### Aim of the task:
According to the panzanella text, what did country folk customarily do with their stale bread before mixing it with vegetables from their gardens?

Now that September is here, and this year’s gardens are still producing due to the late spring plantings and warm weather, it’s time to explore heartier dishes that incorporate those fresh vegetables.
Panzanella (pahn-zah-NEHL-lah) is a bread salad that always includes bread and tomatoes. Other fresh vegetables like cucumbers and peppers can also be added.
The farmers of the Tuscan countryside created this humble dish that was served at the tables of hard-working folks who lived off the land. It was the custom of country folk to soak their stale bread in water before mixing it with vegetables from their gardens. It is believed that the word panzanella comes from the fusion of the words “pane” (bread) and “zuppetta” (soup).
The basic recipe for panzanella is simple and doesn’t take much time at all to assemble.
2-3 large garden tomatoes, cut into small pieces
2 teaspoons of kosher salt
4 slices of sourdough bread, cut into cubes
10 tablespoons extra-virgin olive oil
1 small shallot, minced
1 medium clove garlic, minced
½ teaspoon Dijon mustard
2 tablespoons balsamic, red or white wine vinegar
1 teaspoon of sugar
White pepper (or freshly ground black pepper)

### Data extracts:
{"compound": "Ni3SbH", "space_group": "Pm-3m", "method": "r2SCAN meta-GGA", "volume [Å³/atom]": 10.5}
{"compound": "Sn6As2P3S", "space_group": "Cmmm", "method": "r2SCAN meta-GGA", "volume [Å³/atom]": 22.6}
{"compound": "Ca2Zn2I", "space_group": "P63/mmc", "method": "r2SCAN meta-GGA", "phonon-limited resistivity at 300 K [μΩ cm]": 33.0}
{"compound": "Hg3TiMoO2F8", "space_group": "P1", "method": "r2SCAN meta-GGA", "density [g/cm³]": 5.74, "energy above competing phases [meV/atom]": 22, "cohesive energy [eV/atom]": 4.02}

Calculated properties

HfSSe (space group #12), two-dimensional (2D) nanosheet, 3-layer; r²SCAN; computed band gap 0.79 eV
GeSe, two-dimensional (2D) nanosheet; PBEsol; computed width of the largest electronic gap close to E$_F$ 0.859 eV; computed electronic gap between occupied and empty levels 0.859 eV
In$_5$AlN$_6$ (space group #156), neutral In vacancy (V$_\text{In}$) (site 1 of 5), supercell size: 36 atoms; PBE; net μ$_{spin}$ per cell 2.999 μB; largest local magnetic moment (spin contribution) 0.492 μB
Cd$_3$S$_2$Se (space group #44), (010) facet, 12.6 Å thick; HSE06@PBE; ionization energy 6.38 eV
ZrSiS (space group #129), Ga substituting for Si (Ga$_\text{Si}$), 25% Ga-doped; r²SCAN; unit-cell parameter a 3.562 Å; length of lattice vector c 8.159 Å; mean dopant-site bond length (CN = 8) 2.691 Å; volume change per atom 0.929 %
PtIn2 (space group Fm-3m), Mg substituting for In, 25% Mg; PBE; density of states N(E) averaged over approximately E$_F$ ± 0.4 eV 0.391 states/eV per atom
Ni$_2$H (space group #166); LDA; density of states N(E) averaged over approximately E$_F$ ± 0.2 eV 1.191 states/eV per atom; average Fermi velocity 2.101 10⁵ m/s; near-E$_F$ spin polarization -36.65 %; largest local magnetic moment (spin contribution) 0.154 μB
γ-MoC (space group P-6m2); AM05 (remark: doubtful: it includes the strain energy of another functional's geometry); formation enthalpy -0.21 eV per atom [expt.: formation enthalpy -8.4 kJ/mol (simple hexagonal, 298 K)]
MgHg$_2$ZnS$_4$ (space group #156); PBE; computed band gap 0.75 eV
Sn$_3$GeO$_8$ (space group #65), neutral H interstitial (H$_\text{i}$), 24-atom cell, μ$_i$ = μ$_i$(pure element); PBE (remark: doubtful: it includes the strain energy of another functional's geometry); defect formation enthalpy ΔH$_f$ 0.83 eV
Sn3GeSe8 (space group P-3m1), sheet, 1 layer; HSEsol; computed E$_g$ (direct) 1.115 eV
NbSiC$_2$ (space group #186), neutral Nb vacancy (V$_\text{Nb}$), supercell size: 32 atoms; PBEsol; density of states N(E) averaged over approximately E$_F$ ± 0.4 eV 0.278 states/eV per atom
Hf$_3$GeO$_8$ (space group #215), neutral Hf vacancy (V$_\text{Hf}$), supercell size: 24 atoms; PBE; mean outward relaxation of the nearest neighbours around the defect 0.149 Å; maximum host-atom displacement Δr$_{max}$ 0.215 Å
B2 CsCl, (110) facet, 17.2 Å thick; r²SCAN (remark: doubtful: it includes the strain energy of another functional's geometry); surface energy per unit area 0.18 J m⁻²
Ti2CN (space group C2/m), (010) surface, 4.5 Å film; r²SCAN; density of states N(E) averaged over approximately E$_F$ ± 0.2 eV 0.362 states/eV per atom
ZrOs2 (space group P63/mmc), W substituting for Zr, 1 in 12; r²SCAN; unit-cell parameter a 5.185 Å; length of lattice vector c 8.560 Å; mean dopant-site bond length (CN = 16) 3.045 Å; volume change per atom -0.761 %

### Expected answer:
They soaked it in water.